Well, Orbitz did a site refresh recently. Damn. They were flight reservation site of choice and they went ahead and ruined it.

Despite being the evil consortium of all the major airlines, I used them for one reason: great interface design. The matrix display for flight results was perfect. It allowed you to wade the thousands of flights efficiently and quickly. The new design, while still using the matrix display (which incidentally, is trademarked), has ruined the flight search results.

If you haven’t used Orbitz in the past, the matrix displays the flights in a grid with airlines on one axis and number of flights on the other. Each cell shows the lowest price for each airline/# of stops combination.

Clicking each cell filters the listings to that combination only. Perfect. This allows a user to make the tradeoffs about preferred airline, number of stops, and the all-important price. Thankfully, other than some visual tweaks, the matrix is unchanged.

orbitz matrix detail

The Orbitz Matrix

The great design didn’t stop there, however. Each airline/# of stops combination would display all trips, even if it was a freakin’ long list. This was a very good thing. I don’t care what Jakob says, scrolling is a hell of a lot more efficient than paging. But the results were extremely compact: 107 pixels of vertical real estate for a round trip (one stop each way) compared to 397 (!) pixels in the new design, without adding any addition information. I love whitespace as much as the next guy and there are some logos in there, but four times the real estate? That absolutely kills the ability to scan multiple flights because you can only view 1 to 1.5 trips at a time without scrolling.

 
orbitz flight results old

The old, compact results

orbitz flight results new

The new, bloated results

 

But the poor design decisions didn’t stop there. Previously the results were in one table with separate headers for the different aspects of the flights: airlines, times, airports, price # of stops, etc. While price was justifiably the primary scanning key, it was easy to pick out the rest. The new design does not do this at all because the information is in fewer columns with bold being used for different data in the same column.
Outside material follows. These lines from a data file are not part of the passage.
Calculated properties

## PbBi2Ta2O9 in I4/mmm
DFT (r2SCAN) results
hole effective mass (harmonic mean over directions): 0.840 mₑ
median photon energy hν for optical transitions: 6.580 eV

## sodalite-type Sr4Al6O12Te
DFT (PBEsol) results
remark: doubtful
hole effective mass (harmonic mean over directions): 4.188 mₑ

## Mg4CdZnS6 in P2/m, at a pressure of 8 GPa
DFT (r2SCAN) results
hole effective mass (harmonic mean over directions): 0.728 mₑ

## RhC6N6H3 in P-31m, lattice parameters set to CoC6N6H3 values
hybrid DFT (HSE06) results
remark: doubtful
hole effective mass (harmonic mean over directions): 3.367 mₑ

## Al7As4Sb3 in R3
rVV10 results
hole effective mass (harmonic mean over directions): 0.183 mₑ

## 3C-SiC, under biaxial strain of +1% in the (111) plane
AM05 results
hole effective mass (harmonic mean over directions): 0.513 mₑ
total energy per atom referenced to zero strain: 3.564 meV/atom
average in-plane stress (tensile positive): 5.692 GPa
observed: unstrained SiC (3C, F-43m): hole mass 0.45 m_e

## RbYBiH in R3m
HSE12s results
remark: doubtful
hole effective mass (harmonic mean over directions): 1.661 mₑ

## PbCdSeTe in P-4m2
HLE17 results
hole effective mass (harmonic mean over directions): 0.790 mₑ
Simulation summary

- rhombohedral lanthanum gallate [#167]: r2SCAN+D3(BJ) calculated electronic band gap 4.6 eV [lab value: LaGaO3 (Pnma): band gap = 4.4 eV]
- AlInS₂ [#140]: PBEsol E_form -0.9 eV/atom
- Al₂SeSH₂ [#1]: HSE06+D3(BJ) (remark: doubtful: the cell isn't fully relaxed) bulk elastic modulus 19 GPa
- V2Rh3 [Immm], at 8 GPa: r2SCAN frequency of the lowest Γ-point optical mode (negative values denote imaginary frequencies) 97.91 cm-1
## FeMnSSe [R3m], (11-20) surface plane, t<sub>film</sub> = 5.2 Å
WC results
N(E) within ~0.2 eV of E<sub>F</sub>: 0.758 states/eV per atom
spin polarisation near the Fermi level: -18.20 %
largest local magnetic moment (spin contribution): 3.547 Bohr magnetons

Within optPBE-vdW, U₄Te₃O₄ in I4/mmm (remark: doubtful) is found to have a theoretical E_g of 0.00 eV.
Ta₈Cd in I4/mmm was studied in PBEsol, where its theoretical E_g equals 0.00 eV.
Within LAK, Ca₂SnO₄ in Pbam ((010) biaxial strain, ε = +3%) is found to have a theoretical E_g of 3.22 eV. When unstrained Ca2SnO4 (Pbam) is measured, the band gap is 5.05 eV.
Within HSE06, ordered Mg₀.₅Zn₀.₅S₀.₅Se₀.₅ in Pm ((001) biaxial strain, ε = +1.6%) is found to have a theoretical E_g of 3.11 eV.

Simulation summary

I-4 Ni3P(110) on R3m GeTe(11-20)
functional: r2SCAN+rVV10
shortest distance across: 2.28 Å
interface dipole: 0.03 eV

hexagonal Hf (10-10) on top of tetragonal BaAl2Te4 (100)
functional: r2SCAN+rVV10
shortest distance across: 2.77 Å
interface dipole: 0.05 eV

cubic LaTe (100) on top of tetragonal InGaP2 (001) [zincblende (100)]
functional: r2SCAN+rVV10
shortest distance across: 2.89 Å
interface dipole: -1.10 eV

rhombohedral HgIn (01-12) on top of tetragonal Cu2CdSnTe4 (103)
functional: r2SCAN+rVV10
shortest distance across: 2.64 Å
interface dipole: -0.70 eV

With a calculation of Ce³⁺'s light (r2SCAN+U ΔSCF and a learned potential's force constants), we obtain for GdLuSiO5 (space group P21/c) a width of each of the two Ce³⁺ emission bands at room temperature of 370 meV.
Calculations on monoclinic LaGdSiO5 (space group #14) (site: Gd) with a calculation of Ce³⁺'s light (r2SCAN+U ΔSCF and a learned potential's force constants) yield a width of each of the two Ce³⁺ emission bands at room temperature of 254 meV.
Calculations on orthorhombic strontium aluminum sulfide (SrAl2S4) (space group #70) with a calculation of Ce³⁺'s light (r2SCAN+U ΔSCF and a learned potential's force constants) yield a width of each of the two Ce³⁺ emission bands at room temperature of 121 meV.
Calculations on hexagonal BaGd3YSi3O13 (space group #173) with a calculation of Ce³⁺'s light (r2SCAN+U ΔSCF and a learned potential's force constants) yield a width of each of the two Ce³⁺ emission bands at room temperature of 340 meV.
Calculations on LaLuB2O6 (space group P21/c) with a calculation of Ce³⁺'s light (r2SCAN+U ΔSCF and a learned potential's force constants) yield a width of each of the two Ce³⁺ emission bands at room temperature of 269 meV.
monoclinic HfO2 [P21/c], pair made of W substituting for Hf and Ba substituting for Hf by r²SCAN → binding energy (positive if they attract) (Ba_Hf(-1) + W_Hf(+2) → Ba_Hf–W_Hf(+1)) 0.89 eV, binding energy (positive if they attract) (Ba_Hf(-2) + W_Hf(+2) → Ba_Hf–W_Hf(0)) 1.34 eV, binding energy (positive if they attract) (Ba_Hf(-2) + W_Hf(+1) → Ba_Hf–W_Hf(-1)) 0.78 eV, binding energy (positive if they attract) (Ba_Hf(-2) + W_Hf(0) → Ba_Hf–W_Hf(-2)) 0.22 eV
beta-Ga2O3 [C2/m], Ge on Ga's site next to N on O's site by r²SCAN → binding energy (positive if they attract) (Ge_Ga(+1) + N_O(+1) → Ge_Ga–N_O(+2)) -0.42 eV, binding energy (positive if they attract) (Ge_Ga(+1) + N_O(0) → Ge_Ga–N_O(+1)) 0.14 eV, binding energy (positive if they attract) (Ge_Ga(+1) + N_O(-1) → Ge_Ga–N_O(0)) 0.84 eV
α-quartz SiO2, pair made of a vacancy on the O sublattice and C substituting for O by PBE0 (remark: the host may rearrange around C_O–v_O(+4); C_O–v_O(+4) may not be converged) → binding energy (positive if they attract) (C_O(+2) + v_O(+2) → C_O–v_O(+4)) -2.19 eV
HfZrO4 [Pc], pair made of Sr substituting for Hf and Sr substituting for Hf, ordered alloy by PBE0 (remark: Sr_Hf–Sr_Hf(-4) can rearrange into a lower defect) → binding energy (positive if they attract) (Sr_Hf(-2) + Sr_Hf(-2) → Sr_Hf–Sr_Hf(-4)) -0.70 eV
monoclinic ZrO2 [P21/c], pair made of Mg substituting for Zr and Al substituting for Zr by HSE (remark: the host may rearrange around Al_Zr–Mg_Zr(0)) → binding energy (positive if they attract) (between neutral defects) 1.18 eV
alpha-Al2O3 [R-3c], La on Al's site next to interstitial Cu by r²SCAN (remark: La_Al–Cu_i(+2) is lower with its parts further apart) → binding energy (positive if they attract) (La_Al(0) + Cu_i(+2) → La_Al–Cu_i(+2)) 0.26 eV
wurtzite GaN [P63mc], C on N's site next to F on N's site by HSE → binding energy (positive if they attract) (Fermi level at mid-gap) 1.03 eV, binding energy (positive if they attract) (Fermi level at the conduction band's bottom) 0.33 eV, binding energy (positive if they attract) (between neutral defects) 2.41 eV
4H-SiC, pair made of Sc substituting for Si and Al substituting for Si by HSE → binding energy (positive if they attract) (Fermi level at the valence band's top) 0.39 eV, binding energy (positive if they attract) (Fermi level at mid-gap) -0.45 eV, binding energy (positive if they attract) (Fermi level at the conduction band's bottom) -0.45 eV, binding energy (positive if they attract) (between neutral defects) 0.39 eV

With r2SCAN, we obtain for an O atom (bonded to 1 In, 1 Ga and 1 Zn; 3.06 Å from the defect) at interstitial H (charge -1; as a hydroxyl; nearest metals Ga at 2.4 Å, Zn at 2.6 Å, In at 2.6 Å, Ga at 3.0 Å and Ga at 3.1 Å) in low-density a-InGaZnO4 (ρ = 4.75 g/cm³) (remark: not checked against measurements; a learned potential made the glass; metals trap two of the electrons, and in HSE06 such forms are almost never as stable as charge +1; includes a lasting rearrangement of the glass; without the cell's charged background, about 0.2 eV higher per unit of positive charge; with the core hole its sign may differ) an O 1s binding energy shift in the initial-state approximation, relative to the O mean in the pristine film of 0.05 eV and an initial-state oxygen 1s core-electron binding energy minus that of the same atom without the defect of -0.10 eV. Calculations on the CH3C(CH)O + O → CH3C(C)O + OH reaction with all species adsorbed on Cu(111) with harmonic transition-state theory on RPBE//rev-vdW-DF2 yield a 200 °C forward rate constant per site at unit coverages, log10(k/s⁻¹) of 0.9, a 300 °C forward rate constant per site at unit coverages, log10(k/s⁻¹) of 3.0, a 400 °C forward rate constant per site at unit coverages, log10(k/s⁻¹) of 4.5 and a log10 kb (s⁻¹ per site, unit coverages) at 300 °C of 4.9. Calculations on monoclinic (P21/c) ZrO2 with Y on 12.5% of the cation sites and compensating vacancies on 3.12% of the O sites, with the dopants filling adjacent cation planes in turn, normal to the polar phase's a axis (relaxed lattice, Zr28Y4O62 simulation cell) with r2SCAN+rVV10 yield a mass density ρ of 5.662 g cm⁻³ and an effective frequency of the polar phonons of 342 cm^-1. Calculations on magnesium- and silicon-codoped wurtzite AlN, with 8.33% and 8.33% of cation sites occupied, respectively ((0001) monodomain film, in-plane biaxial strain +3%, a single quasi-random Al40Mg4Si4N48 configuration) with r2SCAN+rVV10 (remark: this method missed its lab check) yield a d33,eff of a clamped film along the film normal of 7.86 pm/V. With r2SCAN+rVV10, we obtain for a C atom (bonded to H and 2 C, and to Ir of the surface; C-C 1.42 to 1.47 Å, C-surface Ir 2.30 Å; one of 2 alike) of intact adsorbed benzene on Ir(111) with a quarter monolayer of O adsorbed at fcc hollows in a (2×2) pattern (surface coverage 0.98 nm⁻²) (remark: a bond of the surface opens) a bond length d(C-H) of 1.09 Å and a height h above the top non-H atom of the adsorbate-free slab of 0.9 Å. With LAK on r2SCAN geometries, we obtain for In2O3 (Ia-3) with W on 3.12% of the In sites (9.5×10²⁰ cm⁻³) (periodic array of neutral dopants, site beside 6 O, at the undoped r2SCAN lattice, site symmetry 2, no spin-orbit coupling) (remark: not checked against measurements; another form is close in energy, and other methods may prefer it) a Fermi velocity relative to that of the undoped band, corrected for supercell zone folding of 0.96, a spectral weight retained by the unfolded band at EF of 96 %, a projection of the band onto W atoms at the Fermi surface of 1.6 % and a percentage contribution of the replaced atom to the undoped band at the Fermi level of 1.7 %. With ωB97M-V/C-PCM//B3LYP-D4, we obtain for Si–O bond cleavage in Si(OSiH3)F2-OSiH3 (a cluster model of SiO2) by HF2⁻ in aqueous solution (with 3 extra explicit water molecules and 1 M etchant, via an associative route) (remark: this method missed its lab check) a ΔGRC relative to isolated reactants (T = 25 °C) of 31.2 kJ mol⁻¹, a Gibbs free energy of the first intermediate (adduct) relative to the separated reactants at 25 °C of 6.6 kJ mol⁻¹, a ΔG(TS2) vs. separated reactants (Si–F formation, 3 H transfers, 25 °C) of 35.3 kJ mol⁻¹, a free energy of intermediate 2 (an adduct) with respect to the isolated reactants at 25 °C of -1.2 kJ mol⁻¹, an Int3 adduct free energy vs. free reactants (25 °C) of -0.9 kJ mol⁻¹ and a free energy of the third transition state (Si-O bond breaking) with respect to the isolated reactants at 25 °C of 10.1 kJ mol⁻¹. Calculations on Cl occupying the oxygen site in amorphous 1:3:2 In-Ga-Zn oxide (on the oxygen site formerly bound to gallium at 1.79 Å, zinc at 1.94 and 2.10 Å and indium at 2.41 Å) with DD-PBE0 (remark: a learned potential made the glass; not checked against measurements; one site in one model) yield an energy of reaction of ½Cl2 with the oxygen vacancy of charge 0 to give a filled site of charge +1 (Fermi level at the bottom of the conduction band, negative if energetically favourable) of 0.07 eV and an energy of reaction of ½Cl2 with the oxygen vacancy of charge +2 to give a filled site of charge +1 (Fermi level at the bottom of the conduction band, negative if energetically favourable) of -2.51 eV. With r2SCAN+rVV10, we obtain for wurtzite Al0.75Sc0.25N with 16.7% Ga on the cation sublattice ((0001) film, equibiaxial strain +2%, one SQS realization, cell contents Al28Sc12Ga8N48) (remark: not checked against measurements) a piezoelectrically stiffened longitudinal sound velocity along the c axis of 8.51 km/s. With r2SCAN, we obtain for an O atom (bonded to 3 In and 1 Ga; 3.85 Å from the defect) at interstitial H (charge -1; as H on metal; nearest metals In at 1.8 Å, In at 2.2 Å, In at 2.5 Å, In at 3.0 Å and In at 3.2 Å) in amorphous indium gallium oxide with an atomic In:Ga ratio of 2:1 (remark: such values missed their lab check; a learned potential made the glass; usually not the lowest form at this charge; includes a lasting rearrangement of the glass) a C_Q(¹⁷O) of -1.14 MHz and an asymmetry parameter of the nuclear quadrupole interaction of 0.33. With PBEsol, we obtain for an adsorbed titanium cluster of 5 atoms on clean TiN(100) (lowest-lying isomer found, unreacted with the support) (remark: the same calculation in r2SCAN+rVV10 missed its lab check) an energy gain per atom on clustering of isolated adatoms (positive if clustering is favorable) of 1.42 eV, an energy cost of splitting off one atom as an isolated adatom of 1.30 eV, an E_f/atom, referenced to the bulk metal of 0.95 eV, an average binding energy per atom of the supported cluster, free-atom reference (positive = bound) of 4.87 eV and a fragmentation energy, N → 3 + 2 atoms, both fragments adsorbed of 2.40 eV. With harmonic transition-state theory on RPBE//rev-vdW-DF2, we obtain for the reaction Rh(EtCp)(chd)* → Rh(cyclo[C(CHCH3)CHCHCHCH])(chd)* + H* on Rh(111) precovered with 10.2 H per nm² (1.57 nm² cell, chd: 1,3-cyclohexadiene) (remark: may be too fast, as any rise to the separated fragments isn't counted; the reactant is unbound in this method, so this means little) a log10(kf/s⁻¹) at 200 °C of 4.6, a log10(kf/s⁻¹) at 300 °C of 6.1 and a log10(kf/s⁻¹) at 400 °C of 7.1. With r2SCAN ΔSCF, we obtain for an O atom (of a hydroxyl; neighbours Zn at 2.09 Å (which has 4 O), In at 2.16 Å (6 O), Zn at 2.18 Å (6 O); H at 0.977 Å; 0.98 Å from the defect) at interstitial H (charge +1; as a hydroxyl; nearest metals Zn at 2.4 Å, Zn at 2.6 Å, In at 2.7 Å, In at 2.7 Å and In at 2.8 Å) in amorphous In-Ga-Zn-O (In:Ga:Zn = 2:2:1) (remark: a learned potential made the glass; without the cell's charged background, about 0.2 eV higher per unit of positive charge) an O 1s BE shift vs. mean O BE of the defect-free film of 1.58 eV. With r2SCAN-D4//ωB97X-D3(BJ), we obtain for dissociative electron capture by gaseous GeH2(PH3) to give GeH(PH3)⁻ and atomic hydrogen (remark: not checked against measurements; a ground state's spin is unsure) a minimum energy thermochemically required for the reaction at 0 K of 2.22 eV. Calculations on the gas-phase reaction SiH2I2 + NH3 → SiH2I(NH2) + HI with ωB97M-V//PBE0-D3(BJ) yield a reaction enthalpy ΔHr at T = 298 K of 13.2 kJ mol⁻¹, a ΔGr at 298 K and 1 bar of 12 kJ mol⁻¹, a ΔGr at 500 K and 1 bar of 11 kJ mol⁻¹ and a ΔGr at 700 K and 1 bar of 9 kJ mol⁻¹. With HSE06, we obtain for wurtzite AlN with B on 12.5% of the cation sites and La on 12.5% of the cation sites (stress-free, one quasi-random Al36B6La6N48 cell, single domain) (remark: not checked against measurements) an e33 of 1.64 C m⁻², an e31 of -0.23 C m⁻², an e15 of -0.67 C m⁻² and an effective thin-film piezoelectric coefficient e31,f of -0.86 C m⁻². Calculations on a Ga atom (neighbours O at 1.81, 1.81 and 1.86 Å; nearest metal Ga at 2.72 Å; 1.59 Å from the defect) at an O vacancy (charge +1; the missing O was bonded to 3 Ga; nearest metals Ga at 1.6 Å, Ga at 1.7 Å, Ga at 2.6 Å, Ga at 3.3 Å and Ga at 3.4 Å) in amorphous gallium zinc oxide with an atomic Ga:Zn ratio of 5:1 with LAK on r2SCAN geometries (remark: not checked against measurements; a learned potential made the glass; the structure isn't a minimum in HSE06; the isotropic part lacks core polarization; this form is never the stable one in HSE06) yield an a_iso for ⁶⁹Ga of 708 MHz, a principal value of A(⁶⁹Ga) with the smallest magnitude of 645 MHz, a ⁶⁹Ga hyperfine tensor eigenvalue of second-largest magnitude of 647 MHz and a ⁶⁹Ga hyperfine principal value (largest in magnitude) of 834 MHz. With ωB97X-D3(BJ), we obtain for the gas-phase oxidative addition RhCl(CO)2 + CH3OH → RhH(CH3O)Cl(CO)2 a Hirshfeld atomic charge on rhodium in reactant 1 of 0.27 e, a bond distance d(O–H) (reactant 2, reacting bond) of 0.96 Å, a Mayer bond order (MBO) of the reactive O–H bond in the second reactant of 0.98 and a Hirshfeld (stockholder) charge of oxygen in the second reactant of -0.26 e. Calculations on a Hf atom (in C8H25HfN4; bonded to 4 N, and to 2 O of the surface) of reacted Hf(NMe2)4 (turned into C8H25HfN4 (with H from the slab, on O and Ti)) on hydroxylated anatase TiO2(001) surface (4.7 terminal OH/nm²) (surface coverage 0.78 nm⁻²) with PBEsol ΔSCF on r2SCAN+rVV10 geometries (remark: its lab check passed, but had no case like this; the real surface's full reconstruction is left out; its calibration, in a metal, may not carry over; other products may be lower; less sure for a transition metal in a compound) yield an EB(Hf 4f7/2) (adsorbate-free surface E_vac = 0, calibrated to one experimental line) of 21.04 eV. Calculations on a surface Si atom (bonded to 3 Ge, and to Hf of the adsorbate; level with the adsorbate-free surface's top heavy atom) beside the adsorbed product of the step Si-H* + HfCl4 → Si-HfCl3* + HCl on H:Si0.5Ge0.5(100)-(2×1) with both atoms of every dimer singly H-terminated (surface coverage 0.82 nm⁻²) with r2SCAN+rVV10 (remark: one random arrangement of the alloy; the product may have lower forms) yield a Si-Ge bond length (min) of 2.40 Å, a maximum Si–Ge bond length of 2.47 Å and a bond length between surface Si and adsorbate Hf of 2.64 Å. With r2SCAN on r2SCAN+rVV10 geometries, we obtain for a surface Si atom (bonded to 3 Si, and to O of the adsorbate; level with the adsorbate-free surface's top heavy atom) beside reacted acetylacetone (enol) (turned into C5H9O2 (with H from the slab, on Si)) on Si(111), with one H on each top Si atom (coverage 0.87 per nm²) (remark: other products may be lower) a Si Bader charge (ground state) of 0.87 e and a Bader charge of Si with the core hole (hole charge included) of -0.33 e. With r2SCAN+rVV10, we obtain for a MgO/CaO superlattice (rock salt, (001) orientation) (period: 1 + 1 cation planes, stress: zero, space group: P4/mmm) (remark: not checked against measurements) a fractional contribution of oxygen to the valence band edge of 0.97, a fractional contribution of magnesium to the conduction band edge of 0.44, a fractional contribution of oxygen to the conduction band edge of 0.37 and a fractional contribution of calcium to the conduction band edge of 0.18. Calculations on graphene with an adsorbed Ir_3 cluster (most favorable lying-down configuration) with r2SCAN+rVV10 yield a closest Ir···Ir contact within the cluster of 2.26 Å, a distance to the nearest surface C atom of 2.16 Å, a net Bader charge of the cluster of 0.19 e, a Hirshfeld net spin population N↑ − N↓ of the cluster of 1.0 μ_B and a cluster–support adhesion energy, E_adh (gas-phase cluster fixed in the adsorbed geometry as reference, positive for binding) of 1.94 eV. Calculations on gaseous GaH3(C2H4) (name: (ethylene)trihydridogallium) with ωB97M-V//ωB97X-D3(BJ) yield a H 1s character of the orbital vacated on vertical ionization of 64 %, a Ga 4p character of the orbital vacated on vertical ionization of 27 %, a hole-orbital weight outside the occupied free-atom shells (vertical ionization) of 4 % and a root-mean-square (RMS) radius of the orbital from which the electron is removed in vertical ionization of 1.8 Å.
Fe$_2$MnPt$_3$Ni$_2$ (#47) / GGA-PBEsol (remark: not the ground state) / electronic density of states near the Fermi level (within about 0.2 eV) 0.853 states/eV per atom / spin polarization near the Fermi level -31.65 % / highest spin magnetic moment among all atomic sites 3.122 Bohr magnetons
In$_3$SbP$_2$ (#119), (110) biaxial strain, ε = -1% / GGA-PBE / relative change in the (110) interplanar spacing 1.082 %
Cd$_4$Zn$_2$S$_3$Se$_3$ (#156), applied [11$\bar{2}$0]–[0001] shear of +1.5% / HSE06@PBE / calculated minimum vertical band gap 1.619 eV
TiAl (titanium aluminide) (#166) / EAM (force field) / relative energy E$_{rel}$ (reference: P$\bar{6}$m2 structure) -7.99 meV/atom
AlGa$_3$O$_6$ (#8), (010) biaxial strain, ε = -1% / GGA-PBEsol / average volume per atom 10 Å³/atom
HfSnO$_4$ (#88) / HSE06@PBE / calculated energy band gap 4.5 eV
W$_2$MoGeSi$_5$ (#8) / MACE-MPA-0 (machine-learned potential) / formation energy from the elements -0.3 eV atom⁻¹
Li$_2$TaNbO$_6$ (#148) / GGA-PBEsol / average electron effective mass 0.61 m₀
NaSbO2 (P4mm), +1% biaxial strain in the (110) plane / GGA-PBEsol (remark: doubtful) / orientationally averaged electronic relative permittivity ε$_r$,∞ 6.762 / static refractive index n(0) averaged over directions 2.600
BaMg$_2$Al$_2$ (#8) / GGA-PBEsol / electronic density of states near the Fermi level (within about 0.2 eV) 0.534 states/eV per atom
V$_3$Te$_4$ (#12) / DFT-LDA / average volume per atom 21 Å³/atom; vs experimental value: volume = 22.29 Å³/atom (diffraction)
K$_6$FeSi$_2$O$_8$ (#2) / PBE+U / average volume per atom 18 Å³/atom
WMo2S4TeSe, sheet / MS2 (remark: doubtful) / electron affinity (EA) 3.7 eV
Re$_6$CdGeC$_2$ (#123) / GGA-PBE / formation energy from the elements 0.6 eV atom⁻¹
TiTaGe2Si2 (F222), -0.8% biaxial strain in the (001) plane / DFT-LDA / longest Ta–neighbour distance in the first coordination sphere 2.792 Å / relative change in the (001) interplanar spacing 0.362 %
NdVO$_3$ (#221) / r2SCAN+rVV10 / electronic density of states near the Fermi level (within about 0.2 eV) 1.449 states/eV per atom / spin polarization near the Fermi level 99.67 % / highest spin magnetic moment among all atomic sites 3.083 Bohr magnetons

Computed values

CsLiO (cesium lithium oxide) (P2_1/c), (100) facet
functional: band alignment in G0W0 (on r2SCAN's bands)
ionisation potential of the most stable crystal face from one-shot GW: 3.22 eV
E_vac − E_CBM (G_0W_0): -1.40 eV

mullite-type Bi2Al4O9, (010) facet
functional: G₀W₀@r2SCAN, with the vacuum from r2SCAN
ionisation potential of the most stable crystal face from one-shot GW: 7.11 eV
G0W0 electron affinity of the most stable surface: 2.24 eV

Sr4Hf3Si(BO3)8 (P-1), (2-11) facet
functional: band alignment in G0W0 (on r2SCAN's bands)
remark: about 0.7 eV less on a face of like energy
ionisation potential of the most stable crystal face from one-shot GW: 9.53 eV
G0W0 electron affinity of the most stable surface: 1.19 eV

KLiBa2Th4N3F13 (Cmmm), (001) facet
functional: band alignment in G0W0 (on r2SCAN's bands)
ionisation potential of the most stable crystal face from one-shot GW: 2.76 eV
E_vac − E_CBM (G_0W_0): -2.80 eV

Ba4CaTeO8 (Cmmm), (100) facet
functional: band alignment in G0W0 (on r2SCAN's bands)
remark: the crystal distorts in a learned potential
ionisation potential of the most stable crystal face from one-shot GW: 5.01 eV
E_vac − E_CBM (G_0W_0): 0.12 eV

BeCO3 (beryllium carbonate) (P4_122), (102) facet
functional: band alignment in G0W0 (on r2SCAN's bands)
ionisation potential of the most stable crystal face from one-shot GW: 11.19 eV
G0W0 electron affinity of the most stable surface: 1.00 eV

Ca2BiSbO6 (P21/c), (112) surface
functional: G₀W₀@r2SCAN, with the vacuum from r2SCAN
ionisation potential of the most stable crystal face from one-shot GW: 6.37 eV
E_vac − E_CBM (G_0W_0): 2.32 eV

CaSiN2 (calcium silicon nitride) (I-42d), (110) facet
functional: band alignment in G0W0 (on r2SCAN's bands)
remark: about 0.6 eV less on a face of like energy
ionisation potential of the most stable crystal face from one-shot GW: 5.90 eV
G0W0 electron affinity of the most stable surface: -0.34 eV

titanite-type CaSi2O5, (100) facet
functional: band alignment in G0W0 (on r2SCAN's bands)
ionisation potential of the most stable crystal face from one-shot GW: 8.91 eV
G0W0 electron affinity of the most stable surface: 0.47 eV

Ca3WO6 (tricalcium tungstate) (R-3), (11-20) facet
functional: band alignment in G0W0 (on r2SCAN's bands)
remark: from the mean of two faces 0.8 eV apart; about 0.6 eV less on a face of like energy
ionisation potential of the most stable crystal face from one-shot GW: 6.72 eV
G0W0 electron affinity of the most stable surface: 1.13 eV

Mg2ScAlO5 (magnesium scandium aluminum oxide) (Cmcm), (130) facet
functional: G₀W₀@r2SCAN, with the vacuum from r2SCAN
ionisation potential of the most stable crystal face from one-shot GW: 7.29 eV
G0W0 electron affinity of the most stable surface: 0.35 eV

BaGe(BO3)2 (R-3), (10-14) facet
functional: band alignment in G0W0 (on r2SCAN's bands)
ionisation potential of the most stable crystal face from one-shot GW: 8.68 eV
G0W0 electron affinity of the most stable surface: 1.27 eV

Alright, I’ve given my critique, but this redesign begs the question: how does this happen? Is a new design firm responsible for this refresh? They may have just done an audit and said that the old results were “ugly”. That might explain it because the new design is actually nicer when viewing one result. Very clean with lots of whitespace. Horrible decision, of course, when it comes to actually using it, but in a portfolio it looks good because people just show a single screenshot.

But if the same firm/team is responsible, then I have no idea how to explain it. Presumably they were conscious of what they were doing the first time. It smacks of a focus group response: “It is ugly, I don’t like it.” So now every page is 4 times longer and usability goes down, but it passes the focus group.

So, does anybody know of a good travel site? Maybe one that stole Orbitz’s old design perhaps?

This whole mess reminds me of the passing of the great Sidewalk.com. Even though it was by Microsoft, it was a phenomenal site. Microsoft then decided that they wanted out of the city directory business and essentially gave it to Citysearch, who then promptly discarded it. Citysearch has then proceeded to make each and every redesign worse. Unbelievable.

Site redesigns are supposed to make a site better.